Canadian Forest Service Publications

Environmental NMR: Solid-state Methods. 2014. Preston, C.M. eMagRes. 3: 29-42.

Year: 2014

Available from: Pacific Forestry Centre

Catalog ID: 35427

Language: English

Series: Information Report (PFC - Victoria)

CFS Availability: PDF (download)

Available from the Journal's Web site.
DOI: 10.1002/9780470034590.emrstm1338

† This site may require a fee.


Solid-state NMR is widely used to characterize organic matter (OM), including litter inputs, peat, composts, and mineral soil, and to understand the fate of environmental contaminants.
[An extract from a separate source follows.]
Compound, Symmetry, System, Functional, Result
MgScAlHfO6, R3, -, HSE06, theoretical smallest direct gap 6.558 eV; hole mass (harmonic mean over directions) 1.476 m_e
CaLaAuSSe2, Cmcm, at 4 GPa, HSE06, theoretical smallest direct gap 1.968 eV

The combination of high-power decoupling, magic-angle spinning (MAS), and cross polarization (CP) to enhance sensitivity has greatly facilitated applications to 13C, with lesser use of 15N and 31P. Focusing on 13C, this article summarizes the development of the field and presents basic concepts of solid-state NMR, pulse sequences commonly used [direct polarization (DP), CP, dipolar dephasing (DD), and total sideband suppression (TOSS)], sample preparation and hydrofluoric acid pretreatment, general approaches to spectral acquisition and FID processing, removal of background signal, and data analysis including correction for spinning side bands (SSBs) and interpretation through a molecular mixing model of representative biopolymers. As CP NMR is inherently nonquantitative, and nuclei may be undectectable even with DP, techniques to improve quantitative reliability are discussed. More complex experiments can reveal spatially heterogeneous domains by generating subspectra of 13C associated with protons with different relaxation times, and more recent developments allow spectral editing and two-dimensional (2-D) applications such as heteronuclear correlation (HETCOR). Applications of solid-state 15N NMR are much more challenging, because of its low sensitivity and low natural abundance. Similarly, despite 100% natural abundance and high sensitivity, solid-state 31P NMR is also limited by the small chemical shift range of phosphate minerals, and peak broadening and large higher order sidebands because of their close association with paramagnetics and large chemical shift anisotropy (CSA). However, studies with these nuclei can still provide much insight into OM cycling and the fate of fertilizers and contaminants in the environment.